[5/5] KVM: PPC: Book3S HV: Use __gfn_to_pfn_memslot() in page fault handler

Message ID 1520236499-29499-6-git-send-email-paulus@ozlabs.org
State Superseded
Headers show
Series
  • KVM: PPC: Improve page fault handling for radix guests
Related show

Commit Message

Paul Mackerras March 5, 2018, 7:54 a.m.
This changes the hypervisor page fault handler for radix guests to use
the generic KVM __gfn_to_pfn_memslot() function instead of using
get_user_pages_fast() and then handling the case of VM_PFNMAP vmas
specially.  The old code missed the case of VM_IO vmas; with this
change, VM_IO vmas will now be handled correctly by code within
__gfn_to_pfn_memslot.

Currently, __gfn_to_pfn_memslot calls hva_to_pfn, which only uses
__get_user_pages_fast for the initial lookup in the cases where
either atomic or async is set.  Since we are not setting either
atomic or async, we do our own __get_user_pages_fast first, for now.

This also adds code to check for the KVM_MEM_READONLY flag on the
memslot.  If it is set and this is a write access, we synthesize a
data storage interrupt for the guest.

Signed-off-by: Paul Mackerras <paulus@ozlabs.org>
---
 arch/powerpc/kvm/book3s_64_mmu_radix.c | 117 +++++++++++++++++----------------
 1 file changed, 59 insertions(+), 58 deletions(-)

Comments

Alexey Kardashevskiy March 15, 2018, 1:56 a.m. | #1
On 5/3/18 6:54 pm, Paul Mackerras wrote:
> This changes the hypervisor page fault handler for radix guests to use
> the generic KVM __gfn_to_pfn_memslot() function instead of using
> get_user_pages_fast() and then handling the case of VM_PFNMAP vmas
> specially.  The old code missed the case of VM_IO vmas; with this
> change, VM_IO vmas will now be handled correctly by code within
> __gfn_to_pfn_memslot.
> 
> Currently, __gfn_to_pfn_memslot calls hva_to_pfn, which only uses
> __get_user_pages_fast for the initial lookup in the cases where
> either atomic or async is set.  Since we are not setting either
> atomic or async, we do our own __get_user_pages_fast first, for now.
> 
> This also adds code to check for the KVM_MEM_READONLY flag on the
> memslot.  If it is set and this is a write access, we synthesize a
> data storage interrupt for the guest.
================================
(Apply what you read):
A. List every distinct name in the KVM patch page that is written entirely in capital letters and contains at least one underscore.
B. Using the KVM patch page, give short answers to the following.
(i) What is the state of the patch?
(ii) How many insertions and how many deletions are recorded for the one changed file?
(iii) Who posted comment #1?

(Exercise data):
================================
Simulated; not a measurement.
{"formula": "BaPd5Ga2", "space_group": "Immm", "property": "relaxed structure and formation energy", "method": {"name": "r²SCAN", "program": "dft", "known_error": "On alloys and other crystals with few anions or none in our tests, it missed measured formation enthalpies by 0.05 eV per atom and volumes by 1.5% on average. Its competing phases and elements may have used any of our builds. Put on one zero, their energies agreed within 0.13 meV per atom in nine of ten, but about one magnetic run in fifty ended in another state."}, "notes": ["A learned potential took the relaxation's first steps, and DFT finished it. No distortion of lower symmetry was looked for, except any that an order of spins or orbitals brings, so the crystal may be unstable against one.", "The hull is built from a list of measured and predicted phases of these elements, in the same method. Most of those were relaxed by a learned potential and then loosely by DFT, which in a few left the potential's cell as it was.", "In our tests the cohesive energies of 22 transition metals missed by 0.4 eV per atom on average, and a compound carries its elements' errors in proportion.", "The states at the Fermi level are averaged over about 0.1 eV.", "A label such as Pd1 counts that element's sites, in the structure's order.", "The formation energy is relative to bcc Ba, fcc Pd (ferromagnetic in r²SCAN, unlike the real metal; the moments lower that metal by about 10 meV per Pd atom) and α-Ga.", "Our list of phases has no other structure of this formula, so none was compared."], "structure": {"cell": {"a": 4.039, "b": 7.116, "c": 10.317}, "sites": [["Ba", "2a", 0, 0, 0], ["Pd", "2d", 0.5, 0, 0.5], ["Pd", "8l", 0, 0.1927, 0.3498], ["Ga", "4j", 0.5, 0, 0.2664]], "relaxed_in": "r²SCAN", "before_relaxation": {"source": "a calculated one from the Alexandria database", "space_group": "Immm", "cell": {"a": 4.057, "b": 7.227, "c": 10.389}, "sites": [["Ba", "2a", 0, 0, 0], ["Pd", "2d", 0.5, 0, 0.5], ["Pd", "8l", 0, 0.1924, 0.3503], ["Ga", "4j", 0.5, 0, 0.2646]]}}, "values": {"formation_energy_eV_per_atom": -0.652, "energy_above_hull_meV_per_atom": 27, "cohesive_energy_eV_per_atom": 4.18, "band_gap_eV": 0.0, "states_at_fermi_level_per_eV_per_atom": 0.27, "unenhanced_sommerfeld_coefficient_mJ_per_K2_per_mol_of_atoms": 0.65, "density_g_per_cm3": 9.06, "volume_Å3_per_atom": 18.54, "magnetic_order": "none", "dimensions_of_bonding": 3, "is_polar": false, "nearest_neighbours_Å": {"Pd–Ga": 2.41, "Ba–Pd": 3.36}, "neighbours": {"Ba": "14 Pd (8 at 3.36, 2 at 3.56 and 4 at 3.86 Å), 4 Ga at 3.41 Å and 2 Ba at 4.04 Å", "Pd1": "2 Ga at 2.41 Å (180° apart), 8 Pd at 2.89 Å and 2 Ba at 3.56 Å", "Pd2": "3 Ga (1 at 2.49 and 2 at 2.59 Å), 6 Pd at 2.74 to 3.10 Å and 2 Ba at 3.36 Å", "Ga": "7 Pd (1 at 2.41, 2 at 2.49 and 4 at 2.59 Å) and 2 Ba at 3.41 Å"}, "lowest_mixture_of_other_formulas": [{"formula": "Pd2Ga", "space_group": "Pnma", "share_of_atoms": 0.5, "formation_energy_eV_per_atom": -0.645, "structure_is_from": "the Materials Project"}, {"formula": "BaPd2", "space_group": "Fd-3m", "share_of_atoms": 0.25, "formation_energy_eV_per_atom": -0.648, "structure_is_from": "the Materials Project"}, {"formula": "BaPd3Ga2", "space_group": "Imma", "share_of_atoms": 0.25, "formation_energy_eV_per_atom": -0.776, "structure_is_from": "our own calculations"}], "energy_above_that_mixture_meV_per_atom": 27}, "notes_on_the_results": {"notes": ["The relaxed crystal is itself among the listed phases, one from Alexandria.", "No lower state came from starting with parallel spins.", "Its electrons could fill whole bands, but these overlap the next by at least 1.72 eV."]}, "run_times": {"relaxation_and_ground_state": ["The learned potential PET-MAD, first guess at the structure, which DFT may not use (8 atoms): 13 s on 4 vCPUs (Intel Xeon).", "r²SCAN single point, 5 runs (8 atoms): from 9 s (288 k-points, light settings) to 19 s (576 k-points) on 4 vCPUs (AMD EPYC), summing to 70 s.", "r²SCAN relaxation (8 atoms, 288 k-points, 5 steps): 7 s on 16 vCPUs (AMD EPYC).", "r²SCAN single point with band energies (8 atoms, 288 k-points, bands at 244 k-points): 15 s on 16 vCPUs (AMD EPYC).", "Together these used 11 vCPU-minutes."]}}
================================
(Solutions to the tasks):
A.
- VM_PFNMAP
- VM_IO
- KVM_MEM_READONLY

B.
(i) Superseded
(ii) 59 insertions and 58 deletions
(iii) Alexey Kardashevskiy